:: Text shown ::

During the interview/debate, Bukovskii was complimented by Buckley on his skill with the English language, and Buckley also condescendingly reassured Bukovskii that he was doing a great job.
Then, Buckley asked Bukovskii whether the former prisoner's view of America (that full flower of happy free Capitalism!) was "quixotic." When Bukovskii seemed stumped by this word, Buckley's eyes grew large and he leaned forward slightly, instantly engaged by the limitations of his guest.
Or perhaps Buckley was making a pass?
Anyway, Knight later chimed in to ask/confirm whether Bukovskii was or ever had been a Communist, and to ask just how much Bukovskii admired Capitalism. Sure.
Posted throughout the exhibition were large-type definitions of words and ideas the Hoover Institution deemed pertinent to the "struggle against the Soviet Union's 70-year reign", including Hannah Arendt's view of totalitarianism as a system that attempts to control the private behavior and innermost beliefs of an individual, directing one's personal decisions, including how one raises one's children, and who one can marry.
There is a ballot initiative in California right now about that, actually.
The exhibition taught me much I did not know about the Soviet Union post-Stalin, and as Joe Biden recently repeated, past is prologue. But both the exhibition and this week's Presidential debate also raised a number of questions in my mind – – not the least of which was, do conservative thinkers even have the capacity for self-reflection?
After being drenched in this sweat lodge of conservatism, I wandered across campus to the Cantor Arts Center to air out, and spent some time looking at the Rodin sculptures. But on this day all I saw in his gorgeous sculptures were Soviet prisoners in gulags being verbally beaten to death by the hypocrisy of conservatives who said torture was an "evil" only unfree nations engage in.
So I retreated to the contemporary section of Stanford's mini-temple of art, and attended to Jean Arp's 1942 sculpture "Silence".
One could view "Silence" as an act of force, a tongue which turned to marble after being removed from its owner…but Arp said he really intended it as a beautiful reminder of the clarity- and contemplation-inducing silence that the world is rapidly losing.

:::

▶ [Your objective]
Use the text about the Hoover Institution exhibition to answer these questions.
(a) Which word, used in Buckley's question about Bukovskii's view of America, seemed to stump Bukovskii?
(b) Whose view of totalitarianism was included among the large-type definitions?
(c) In what year is Jean Arp's sculpture "Silence" dated?

:: Information supplied ::

Formula; Space group; Theory; Remark; Result
Ag2MnAlSe4; I-4; r²SCAN+rVV10; -; net spin moment 0.50 μB/atom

:::

▶ [Response area]
(a) The word was "quixotic."
(b) Hannah Arendt's view of totalitarianism was included.
(c) The sculpture is dated 1942.